A few weeks ago I visited Nigeria. Two of the other Fulbrighters were going to go to Nsukka, a town in Nigeria, to interview the artist El Anatsui and they asked if I wanted to join them. I got permission to take a few days off of school and I jumped at the opportunity to go and see another country. After making the arrangements, we all left early on a Saturday morning bound for Lagos. The plan was we would stay a few days in Lagos, the capital of Nigeria (and largest city in all of Africa- 15 million) and then make our way to Nsukka to see the artist. On the plane I finished reading an article by George Packard in The New Yorker entitled “The Megacity: Decoding the Chaos of Lagos.” The article was very good, well written… and scary. The ominous depiction Packard gives of Lagos is one that conjures images of burning garbage dumps, violence, and robbery. “Area boys”, local gangs of hoodlums, run the streets taking orders only to their “oga”, or boss, as how to better make money, through any means necessary. Needless to say, as we got off the plane, I was on my toes.
We were able to stay with an official from the US Consulate in Nigeria who had a beautiful house in one of the nicest, and safest, neighborhoods in Lagos. His house not only had air conditioning and an American style kitchen (I got to cook each night we were there), but also a washing machine and dryer. To many of you in the US, this may sound very run-of-the-mill and ordinary. However, to me, who has done wash with a bucket and my own two hands for the past six and a half months, this was a luxury fit for a king. He let us do laundry which allowed the soars on my hands to begin to heal.
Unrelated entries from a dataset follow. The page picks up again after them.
C4H18Cl6Hg3N2O2S2 (P-1, triclinic); r2SCAN+rVV10; average Bader volume of Cl 29.7 Å^3
Zr6Rb4CCl18 (C2/m, monoclinic); r2SCAN+rVV10; average Bader volume of Rb 28.3 Å^3; average Bader volume of Zr 12.8 Å^3; average Bader volume of C 15.7 Å^3; average Bader volume of Cl 31.4 Å^3
C10H16N4O2 (P-1, triclinic); r2SCAN+rVV10; average Bader volume of C 7.2 Å^3; average Bader volume of H 6.3 Å^3; average Bader volume of O 13.5 Å^3; average Bader volume of N 13.6 Å^3
Ir2AgF11 (I4/mcm, tetragonal); DFT (r2SCAN); average Bader volume of Ag 18.9 Å^3; average Bader volume of Ir 11.0 Å^3; average Bader volume of F 14.1 Å^3
PtPd6Hf (P4/mmm, tetragonal); DFT (r2SCAN); average Bader volume of Hf 12.2 Å^3; average Bader volume of Pd 15.6 Å^3; average Bader volume of Pt 17.4 Å^3
Na3Rb2CsI6 (C2/m, monoclinic); r2SCAN+rVV10; average Bader volume of Cs 39.7 Å^3; average Bader volume of Rb 30.4 Å^3; average Bader volume of Na 10.8 Å^3; average Bader volume of I 59.7 Å^3
Np2MgRb2Se6 (C2/m, monoclinic); r2SCAN+rVV10; average Bader volume of Rb 29.2 Å^3; average Bader volume of Mg 6.5 Å^3; average Bader volume of Np 20.2 Å^3; average Bader volume of Se 38.5 Å^3
Rh3Mn (Pmmn, orthorhombic); DFT (r2SCAN); average Bader volume of Mn 9.9 Å^3; average Bader volume of Rh 15.0 Å^3
Ni3Na2Cl8 (R-3m, rhombohedral); r2SCAN+U; average Bader volume of Na 9.5 Å^3; average Bader volume of Ni 10.3 Å^3; average Bader volume of Cl 28.2 Å^3
TaTi8AlCa10Si10O50 (P-1, triclinic); DFT (r2SCAN); average Bader volume of Ca 11.9 Å^3; average Bader volume of Al 3.2 Å^3; average Bader volume of Ti 6.7 Å^3; average Bader volume of Ta 8.8 Å^3; average Bader volume of Si 2.8 Å^3; average Bader volume of O 14.1 Å^3
CeRhSb (Pnma); DFT (r2SCAN); average Bader volume of Ce 20.8 Å^3; average Bader volume of Rh 22.2 Å^3; average Bader volume of Sb 24.7 Å^3
Ge3Te4 (C2/m, monoclinic); r2SCAN+rVV10; average Bader volume of Ge 18.6 Å^3; average Bader volume of Te 34.4 Å^3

Crystal	Space group	Case	Theory	Result
SrPb3S4	R-3m	-1% strain applied along the [1-100] axis	PBEsol	total energy per atom referenced to zero strain 0.516 meV per atom; σ_uniaxial (tensile > 0) -0.631 GPa
Ge5S2Te3	Cm	-	r2SCAN	lowest zone-center optical phonon frequency (negative if imaginary) 38.43 cm⁻¹
Sc5GaN6	Pmmm	-	PBEsol	formation energy -1.7 eV/atom
Cs3RbLi2P2	Pm	-	r²SCAN+SOC	average electron effective mass 0.25 m0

r2SCAN meta-GGA predicts that Sr₂Sb₂O₅ in Pnma, No. 62 (temperature: 300 K) has a cutoff frequency for 50% of the phonon heat transport in 100 nm grains of 48 cm-1 and a cutoff frequency for 90% of the phonon heat transport in 100 nm grains of 170 cm-1.

r2SCAN meta-GGA predicts that MnP-type ZrTe in Pnma, No. 62 has a resistivity temperature coefficient α at 300 K of 0.36 % per K, a 77 K resistivity of 14 uOhm cm, a ρ_wire (8 nm, 300 K, best of three axes) of 100 uOhm cm, a 300 K current-weighted mean free path of conduction electrons of 6.1 nm, a τ_Drude (300 K) of 15 fs and an electronic thermal conductivity from the Wiedemann–Franz law at 300 K of 9.1 W m-1 K-1.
Q: What does r²SCAN+rVV10 give for ZrSiTe in P4/nmm?
A: The volume-normalized absorption cross section of a small nanosphere in water (400–700 nm) is 10 μm²/μm³ and the volume-normalized absorption cross section of a small nanosphere in water (700–1350 nm) is 8.0 μm²/μm³.

Task: estimate the r2SCAN meta-GGA result for Co4GaAl3 in Pmmm, no. 47.
Answer: volume-normalized absorption cross section of a small nanosphere in water (400–700 nm) 18 μm²/μm³ and volume-normalized absorption cross section of a small nanosphere in water (700–1350 nm) 6.0 μm²/μm³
{"formula": "B4N3P", "sg": "P3m1, No. 156", "case": "(11-20) slab, 5.4 Å thick film", "xc": "DFT (LDA)", "EA [eV]": 4.2}
{"formula": "ordered ScIn0.5Ga0.5O3", "sg": "P-3m1, No. 164", "case": "(10-10) slab, 11.7 Å thick film", "xc": "DFT-PBE", "ionisation energy [eV]": 5.2}
{"formula": "indium scandium gallium nitride (In2Sc3GaN6)", "sg": "Cm, No. 8", "xc": "MACE-MPA-0 (machine-learned potential)", "V/N [Å³/atom]": 14}
{"formula": "MgLuLi2", "sg": "Fm-3m", "xc": "DFT-PBE", "unit cell dimension a [Å]": 7.048, "crystallographic density Dx [g cm⁻³]": 4.045, "average nearest-neighbor distance [Å]": 3.052, "minimum distance between any two atoms [Å]": 3.052}
{"formula": "Hf3As2S3", "sg": "P-62m, No. 189", "case": "(10-10) slab, 6.2 Å thick film", "xc": "DFT (r2SCAN)", "EA [eV]": 3.4}
{"formula": "2H-CaGe2", "xc": "DFT-PBEsol", "density of states within about 0.2 eV of the Fermi energy [states/eV per atom]": 0.121}
{"formula": "indium gallium aluminum nitride (InGaAlN3)", "sg": "P21, No. 4", "case": "(001) slab, 9.8 Å thick film", "xc": "SCAN", "remark": "doubtful: it includes the strain energy of another functional's geometry", "E_surf [J/m^2]": 2.2}
{"formula": "RuCoAl2 intermetallic", "sg": "Fm-3m, No. 225", "case": "zinc at the ruthenium position, 1-in-8 replacement", "xc": "WC", "remark": "doubtful: it includes the strain energy of another functional's geometry", "substitution energy [eV]": 1.0}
the molybdenum vanadium oxide Mo3VO8 in No. 25 was studied in DFT-PBEsol, where its net moment equals 0.1 μB per atom.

DFT-HSE06 run on V3CrMn (C2/c, no. 15), Cd_Mn center, 1-in-6 replacement finished: ΔE_sub = 1.0 eV
HISS run on (0001)-oriented NpBr3 surface (P6_3/m, no. 176), slab thickness = 6.5 Å finished: magnetization M = 1.0 μ_B/atom
MACE-MPA-0 (machine-learned potential) run on WCo3Ni4 (I4/mmm), Mn substituting for Co (next to 4 Co and 8 Ni), 1 in 12 finished: ΔE_sub = -0.3 eV
r2SCAN+rVV10 run on Nb2Pt2S6TeSe (Cm, no. 8) finished: DOS near EF (about ±0.4 eV) = 0.367 states/eV per atom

Within r2SCAN+rVV10, the gadolinium scandium antimonide GdScSb [P4/nmm, tetragonal] is found to have a shear modulus of elasticity of 38 GPa and a Young modulus of 98 GPa.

The first morning in Lagos I woke up early and realized that no one else in the house was awake so I decided to go for a run. As I tiptoed out of the house, put on my shoes, and started off, I quickly remembered that I was in Lagos, not Accra. People stared at me as I ran and called me “Oyebo” (the Nigerian version of “Obruni” or “White man”). All in all though, the run was nice and I felt good, not only with my run, but the mere fact that I was doing it in Lagos. I was at the 3 mile mark and the house was insight, not but 300 yards away when everything went haywire. A car on my right suddenly started to back out of a driveway, very quickly, without looking or seeing me. I swerved to the left to avoid the car and as I did, I heard the horn of an “okada” (a motorcycle taxi that is named after an old Nigerian airline that had an incredibly high percentage of crashes, as do the motorcycle taxis). I had one of two options; go back to the right and get hit by the car, or try to cross the road and, hopefully, not get hit by the okada. I choose option B and was, well, partially successful. The okada driver ran into me but only glanced off my arm with his arm and continued. We were both seemingly fine, but he did look back, glaring and yelling in a language of which I could not understand the words, but still, got the message. As soon as the accident happened, I looked over to see five policemen with automatic rifles, jump up and start running towards me. I flashed to the Packard article and thought that the reputation of Lagos is well earned, and asked myself exactly how fast I could sprint the last 300 yards to the house. However, to my very pleasant surprise, the policemen were not running at me, but rather at the okada and yelling at him to “Be careful of Oyebo”! I made it back to the house in one piece which was blessing in and of itself.